Energy conservation is interesting here. If you assume no dissipation of mechanical energy due to friction in the horizontal pins through the ends of the rods, then total mechanical energy will be conserved. When the rods reach the horizontal position, they will be rotating about the pins as well as rotating about the vertical axis. So, you would have to write the equation of conservation of energy as $$KE_1 + PE = KE_2 + KE'$$ where $KE_1$ and $KE_2$ are the initial and final KE's associated with rotation about the vertical axis and $KE'$ is the kinetic energy associated with the rotation of the rods about the pins in the ends of the rods at the instant the rods are horizontal. Both $KE_2$ and $KE'$ are unknowns, so the energy equation alone does not allow you to get the answer.

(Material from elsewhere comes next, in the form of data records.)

   9  -275.84649    413.002        0.1133         0.276      10
  10  -275.86459     419.56        0.0428        -0.032      13
  11  -275.86628    420.307         0.031        -0.119      12

VASP's OSZICAR for S2, on the final 4×3×3 k-mesh:
       N       E                     dE             d eps       ncg     rms          rms(c)
DAV:   1    -0.275891015551E+03   -0.27589E+03   -0.32565E+00  3184   0.912E+00    0.395E+00
DAV:   2    -0.275876010411E+03    0.15005E-01   -0.26600E-01  4336   0.265E+00    0.318E+00
DAV:   3    -0.275867011792E+03    0.89986E-02   -0.94783E-02  4152   0.204E+00    0.561E-01
DAV:   4    -0.275865918250E+03    0.10935E-02   -0.29464E-02  3936   0.111E+00    0.588E-01
DAV:   5    -0.275866127816E+03   -0.20957E-03   -0.24237E-03  4272   0.231E-01    0.250E-01
DAV:   6    -0.275866194884E+03   -0.67068E-04   -0.55485E-04  4344   0.174E-01    0.174E-01
DAV:   7    -0.275866306061E+03   -0.11118E-03   -0.10566E-04  3352   0.557E-02    0.397E-02
DAV:   8    -0.275866281200E+03    0.24861E-04   -0.31121E-05  3168   0.339E-02    0.204E-02
DAV:   9    -0.275866278104E+03    0.30960E-05   -0.11371E-05  2264   0.167E-02
   1 F= -.27586628E+03 E0= -.27586628E+03  d E =-.232074-105

S3, as DFT relaxed it:
P1; a 5.820, b 7.856, c 10.069, α 73.2, β 73.2, γ 90.0
Cs 0.331 0.563 0.917
Cs 0.204 0.928 0.171
Al 0.959 0.553 0.660
Al 0.517 0.487 0.543
Al 0.572 0.925 0.435
Al 0.458 0.054 0.663
Al 0.014 0.990 0.551
Al 0.073 0.426 0.432
Hg 0.720 0.652 0.139
Hg 0.834 0.095 0.910
H 0.870 0.478 0.840
H 0.513 0.258 0.154
H 0.867 0.929 0.444
H 0.411 0.302 0.192
H 0.978 0.349 0.622
H 0.055 0.633 0.468
H 0.262 0.547 0.651
H 0.956 0.773 0.666
H 0.665 0.547 0.651
H 0.268 0.929 0.444
H 0.163 0.516 0.251
H 0.661 0.990 0.256
H 0.368 0.966 0.842
H 0.975 0.301 0.192
H 0.368 0.428 0.439
H 0.771 0.428 0.439
H 0.476 0.847 0.626
H 0.554 0.129 0.471
H 0.761 0.051 0.654
H 0.456 0.273 0.667
H 0.164 0.051 0.654
H 0.573 0.704 0.432
H 0.913 0.259 0.152
H 0.075 0.206 0.428
Cs has 11 H at 2.85–3.28 Å; Al has 6 H at 1.65–1.77 Å; Hg has 9 or 11 H at 2.85–3.54 Å; H–H contacts of 0.75 Å.

The relaxation of S3 on the coarser k-mesh, printed by the script:
step   energy/eV  volume/Å³  force/(eV/Å)  pressure/GPa  cycles
   1  -275.77679    418.761        0.1007         0.351       9
   2   -275.7627    410.435         0.101         0.774       9
   3  -275.78918    420.243        0.0208        -0.133       9

VASP's OSZICAR for S3, on the final 4×3×3 k-mesh:
       N       E                     dE             d eps       ncg     rms          rms(c)
DAV:   1    -0.275813145650E+03   -0.27581E+03   -0.32544E+00  3968   0.907E+00    0.397E+00
DAV:   2    -0.275797959281E+03    0.15186E-01   -0.24944E-01  5480   0.261E+00    0.319E+00
DAV:   3    -0.275791553603E+03    0.64057E-02   -0.87287E-02  5248   0.183E+00    0.559E-01
DAV:   4    -0.275790371357E+03    0.11822E-02   -0.24900E-02  5024   0.104E+00    0.572E-01
DAV:   5    -0.275790740293E+03   -0.36894E-03   -0.20933E-03  5088   0.217E-01    0.133E-01
DAV:   6    -0.275790717415E+03    0.22878E-04   -0.69384E-04  5448   0.186E-01    0.158E-01
DAV:   7    -0.275790825484E+03   -0.10807E-03   -0.71518E-05  4096   0.454E-02    0.230E-02
DAV:   8    -0.275790812055E+03    0.13429E-04   -0.22748E-05  3848   0.323E-02    0.177E-02
DAV:   9    -0.275790814653E+03   -0.25979E-05   -0.86942E-06  2520   0.138E-02
   1 F= -.27579081E+03 E0= -.27579081E+03  d E =-.715310E-38

S5, as DFT relaxed it:
P1; a 5.803, b 7.944, c 9.949, α 75.7, β 73.5, γ 89.6
Cs 0.189 0.784 0.183
Cs 0.699 0.264 0.194
Al 0.952 0.464 0.682
Al 0.508 0.391 0.569
Al 0.564 0.816 0.457
Al 0.455 0.960 0.681
Al 0.010 0.890 0.568
Al 0.065 0.320 0.455
Hg 0.320 0.232 0.951
Hg 0.833 0.025 0.917
H 0.865 0.392 0.860
H 0.091 0.573 0.934
H 0.864 0.828 0.458
H 0.156 0.661 0.915
H 0.975 0.256 0.643
H 0.044 0.527 0.489
H 0.257 0.459 0.672
H 0.949 0.682 0.682
H 0.657 0.454 0.673
H 0.073 0.101 0.446
H 0.261 0.823 0.461
H 0.152 0.391 0.275
H 0.375 0.896 0.858
H 0.725 0.660 0.096
H 0.363 0.329 0.459
H 0.762 0.324 0.461
H 0.476 0.754 0.644
H 0.544 0.024 0.489
H 0.760 0.963 0.667
H 0.452 0.181 0.679
H 0.161 0.955 0.672
H 0.571 0.599 0.448
H 0.685 0.646 0.176
H 0.649 0.884 0.277
Cs has 10 or 13 H at 2.92–3.48 Å; Al has 6 H at 1.63–1.78 Å; Hg has 7 or 8 H at 2.72–3.33 Å; H–H contacts of 0.75 Å.

The relaxation of S5 on the coarser k-mesh, printed by the script:
step   energy/eV  volume/Å³  force/(eV/Å)  pressure/GPa  cycles
   1  -275.73855    420.704        0.1004         0.383       9
   2  -275.73653    429.171        0.1009         -0.03      11
   3  -275.74926    424.785        0.0803        -0.125      11
   4  -275.74661    425.683        0.0433        -0.213      14
   5  -275.75003    425.054        0.0374        -0.125      11

VASP's OSZICAR for S5, on the final 4×3×3 k-mesh:
       N       E                     dE             d eps       ncg     rms          rms(c)
DAV:   1    -0.275781285860E+03   -0.27578E+03   -0.32686E+00  3976   0.907E+00    0.399E+00
DAV:   2    -0.275765341171E+03    0.15945E-01   -0.26142E-01  5496   0.262E+00    0.317E+00
DAV:   3    -0.275755499713E+03    0.98415E-02   -0.91515E-02  5264   0.198E+00    0.552E-01
DAV:   4    -0.275754582787E+03    0.91693E-03   -0.29783E-02  4976   0.109E+00    0.571E-01
DAV:   5    -0.275754788370E+03   -0.20558E-03   -0.22158E-03  5432   0.216E-01    0.263E-01
DAV:   6    -0.275754876940E+03   -0.88570E-04   -0.47611E-04  5520   0.160E-01    0.165E-01
DAV:   7    -0.275754990645E+03   -0.11371E-03   -0.11281E-04  4152   0.556E-02    0.403E-02
DAV:   8    -0.275754966702E+03    0.23943E-04   -0.29064E-05  4000   0.321E-02    0.190E-02
DAV:   9    -0.275754962525E+03    0.41775E-05   -0.10572E-05  3112   0.152E-02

Although you might expect $KE'$ to equal $PE$, it turns out that $KE'$ is greater than $PE$. So, when the arms reach the horizontal position, they have more KE of rotation about the horizontal pins than the amount of initial PE. Thus, it must be that some of the initial $KE_1$ about the vertical axis is transferred to $KE'$. This in turn means that $KE_2 < KE_1$; i.e., the final KE about the vertical axis is less than the initial KE about the vertical axis.

You can verify this by first using conservation of angular momentum to get $\omega_2$ and then calculating $KE_2$ to see that $KE_2 < KE_1$.